2. Philip Collins in The Times
on the PM’s plan to ‘build, build, build’
We need more than homes to level up Britain
“The problem with [Johnson’s] proposals is not their ambition, which is laudable, even though Tory nimbys in the southeast of England will do all they can to frustrate them. It is that the government is over-selling their importance. Levelling up, to cite the aim of the Johnson government, will not come through investment in bricks and mortar; it will come through investment in people. Ministers should study Labour’s Neighbourhood Renewal Unit, which disbursed a lot of public money during the late 1990s and early 2000s. It aimed to regenerate those places in the Midlands and the north that are now known as the red wall. If it had worked as it was intended to do, there would probably have been no Brexit and they would still be electing Labour MPs. A lot of money was committed, plenty of buildings went up, but not may lives were changed.”

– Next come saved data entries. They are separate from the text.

{"formula": "Ga3PAs2", "sg": "P3m1", "case": "(11-20) surface, 3.9 Å film", "xc": "PBE0@PBE", "calculated E_g [eV]": 3.05}
{"formula": "Ge2SiN4", "sg": "P21/m", "xc": "DFT-LDA", "unit cell dimension a [Å]": 7.853, "cell length b [Å]": 3.013, "lattice parameter c [Å]": 7.884, "mass density [g/cm^3]": 4.693, "⟨d_NN⟩ [Å]": 1.772, "conventional unit-cell parameter β [degrees]": 119.5}
{"formula": "(010) alpha-gallium surface", "case": "d_slab = 11.6 Å", "xc": "DFT-LDA", "remark": "doubtful: it includes the strain energy of another functional's geometry", "E_surf [J/m2]": 1.13, "expt.": "Ga (Cmce): mean surface energy = 0.767 J/m² (283 to 293 K)"}
{"formula": "cubic WSBr", "sg": "F-43m, #216", "case": "rhenium atom occupying a tungsten lattice site, 1 in every 8 substituted", "xc": "HSE", "remark": "doubtful", "total spin moment per cell [Bohr magnetons]": 0.000, "largest local spin magnetic moment μ_spin [Bohr magnetons]": 0.000}
{"formula": "SnGeO4", "sg": "P21/c", "case": "(001) surface, 9.8 Å film", "xc": "RPBE", "IP [eV]": 7.23}
{"formula": "(11-20) rhombohedral CdSiN2 surface", "sg": "R3m, #160", "case": "d_slab = 9.5 Å", "xc": "WC", "E_vac − E_CBM [eV]": 4.75}
{"formula": "(100) monoclinic silver surface", "sg": "C2/m, #12", "case": "d_slab = 7.3 Å", "xc": "GGA-PBE", "work function φ [eV]": 4.21, "expt.": "Ag (Fm-3m): work function = 4.6 eV ((100) face)"}
{"formula": "hexagonal boron arsenide", "sg": "P6_3/mmc, #194", "xc": "r²SCAN+rVV10", "ΔH_f [eV/atom]": 0.31}
{"formula": "orthorhombic FeCoNi", "sg": "Imm2, #44", "xc": "r²SCAN", "mean density of states in a window of roughly ±0.2 eV centred on E_F [states/eV per atom]": 0.796, "Fermi velocity averaged over the Fermi surface [10⁵ m/s]": 3.170, "spin polarization around the Fermi energy [%]": -68.25, "largest local spin magnetic moment μ_spin [Bohr magnetons]": 2.858}
{"formula": "tetragonal LaNiSi", "sg": "I4_1md, #109", "case": "neutral nickel vacancy defect, calculated in a cell of 30 atoms", "xc": "GGA-PBE", "average nearest-neighbor outward relaxation at the defect site [Å]": 0.160, "largest host-atom relaxation distance [Å]": 0.161}
{"formula": "(100) tetragonal ordered Hf0.5Ti0.5N surface", "sg": "P4/nmm, #129", "case": "d_slab = 9.4 Å", "xc": "rev-vdW-DF2", "remark": "doubtful: it includes the strain energy of another functional's geometry", "E_surf [J/m2]": 2.95}
{"formula": "(11-20) trigonal GePb3C3Sn surface", "sg": "P3m1, #156", "case": "d_slab = 5.9 Å", "xc": "r²SCAN+rVV10", "remark": "doubtful: it includes the strain energy of another functional's geometry", "E_surf [J/m2]": 0.35}
{"formula": "Rb2CaH4", "case": "film with its surfaces parallel to the (001) planes, approximately 15 Å thick, with Cl on the outermost H sites", "xc": "GGA-PBEsol", "calculated direct band gap [eV]": 3.693}
{"formula": "(11-20) trigonal ordered HgSe0.5Te0.5 surface", "sg": "P3m1, #156", "case": "d_slab = 6.7 Å", "xc": "HSE", "calculated direct band gap [eV]": 1.749}
{"formula": "CuPt-ordered InGaP2", "sg": "R3m", "case": "(11-20) surface, 4.1 Å film", "xc": "GGA-PBE", "E_vac − E_CBM [eV]": 3.62}
{"formula": "tungsten mononitride", "case": "film with its surfaces parallel to the (11-20) planes, approximately 7 Å thick, with Mo on the outermost W sites", "xc": "vdW-DF-cx", "calculated E_g [eV]": 0.00}
{"formula": "hexagonal Hf2Ti2AlN3", "sg": "P6_3/mmc, #194", "xc": "RPBE", "remark": "doubtful: it includes the strain energy of another functional's geometry", "ΔH_f [eV/atom]": -1.25}
{"formula": "hexagonal La3CuGeSe7", "sg": "P6_3, #173", "case": "neutral copper on the selenium site (site 1 of 3), calculated in a cell of 24 atoms", "xc": "PBE+D3(BJ)", "total spin moment per cell [Bohr magnetons]": 0.996, "largest local spin magnetic moment μ_spin [Bohr magnetons]": 0.088}
{"formula": "Ge3SSeTe", "sg": "P3m1", "case": "neutral Te-on-Se antisite, 24-atom cell, from the pure elements", "xc": "DFT-LDA", "remark": "doubtful: it includes the strain energy of another functional's geometry", "E_f [eV]": 0.40}
{"formula": "monoclinic InAl2N3", "sg": "Cm, #8", "xc": "HSE", "calculated largest spacing between adjacent energy levels near the Fermi level [eV]": 3.279, "calculated energy gap between occupied and unoccupied states [eV]": 3.279}
{"formula": "ZrSeS2", "case": "vanadium atom occupying a zirconium lattice site (next to 4 S and 4 Se) in a sheet, 1 in every 8 substituted", "xc": "WC", "remark": "doubtful", "E_vac − E_CBM [eV]": 4.84}
{"formula": "tetragonal Pb4SnS5", "sg": "I4/mmm, #139", "case": "bismuth atom occupying a lead lattice site (site 2 of 2), with 25% bismuth", "xc": "GGA-PBEsol", "unit cell dimension a [Å]": 4.164, "lattice parameter c [Å]": 29.13, "average of the 6 shortest interatomic distances from the doping site [Å]": 2.914, "atomic volume change ΔΩ/Ω_0 [%]": -0.089}
{"formula": "monoclinic Hf2SiGeO8", "sg": "Cm, #8", "xc": "GGA-PBEsol", "remark": "doubtful: it includes the strain energy of another functional's geometry", "ΔH_f [eV/atom]": -2.74}
{"formula": "(100) orthorhombic TiGaSb surface", "sg": "Fdd2, #43", "case": "d_slab = 5.3 Å", "xc": "MACE-MPA-0 (machine-learned potential)", "E_surf [J/m2]": 0.61}
{"formula": "(11-20) trigonal GdY2N3 surface", "sg": "P-3m1, #164", "case": "d_slab = 5.2 Å", "xc": "GGA-PBEsol", "largest local spin magnetic moment μ_spin [Bohr magnetons]": 6.833}
{"formula": "Hf2VSe6", "case": "2D form", "xc": "DFT-LDA", "magnetization M [Bohr magnetons per atom]": 0.13}
{"formula": "hexagonal ReB2", "sg": "P63/mmc", "case": "neutral O interstitial, 54-atom cell, Re-rich", "xc": "r²SCAN", "E_f [eV]": 3.00}
{"formula": "Y2Sc2AlN5", "sg": "R-3m", "xc": "GGA-PBEsol", "unit cell dimension a [Å]": 3.233, "lattice parameter c [Å]": 39.23}
{"formula": "trigonal SnSi5C6", "sg": "P3m1, #156", "case": "neutral tin vacancy defect, relative to the pure elements, supercell of 48 atoms", "xc": "vdW-DF", "remark": "doubtful: it includes the strain energy of another functional's geometry", "E_f [eV]": 1.95}
{"formula": "cubic ThPdSn", "sg": "F-43m, #216", "xc": "GGA-PBEsol", "mean atomic volume [Å³/atom]": 25.2}
{"formula": "(11-20) rhombohedral CuZn surface", "sg": "R-3m, #166", "case": "d_slab = 7.8 Å", "xc": "DFT-LDA", "⟨d_NN⟩ [Å]": 2.455, "vertical distance between the film's topmost and bottommost nuclei [Å]": 6.376, "closest atom–atom distance [Å]": 2.401}
{"formula": "trigonal Si3Ge2Sn", "sg": "P3m1, #156", "xc": "GGA-PBEsol", "ΔH_f [eV/atom]": 0.09}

3. David Brooks in The New York Times
on intellectual ferment in the GOP
Where Do Republicans Go From Here?
“During the 2016 presidential campaign, Trump and Bannon discarded the Republican orthodox — entitlement reform, fiscal restraint, free trade, comprehensive immigration reform. They embraced a European-style blood-and-soil conservatism. Close off immigration. Close trade. We have nothing to offer the world and should protect ourselves from its dangers. It would have been interesting if Trump had governed as a big-government populist. But he tossed Bannon out and handed power to Jared Kushner and a bunch of old men locked in the Reagan paradigm. We got bigotry, incompetence and tax cuts for the wealthy. But by defeating the Reagan paradigm, Trump and Bannon gave permission to a lot of Republican politicians to make their own leaps. Over the last three years, it’s been interesting to watch a series of Republican officeholders break free from old orthodoxies and begin to think afresh. You could see their eyes get wider: Suddenly I can think for myself. The range of possibilities is wider than I thought it was.”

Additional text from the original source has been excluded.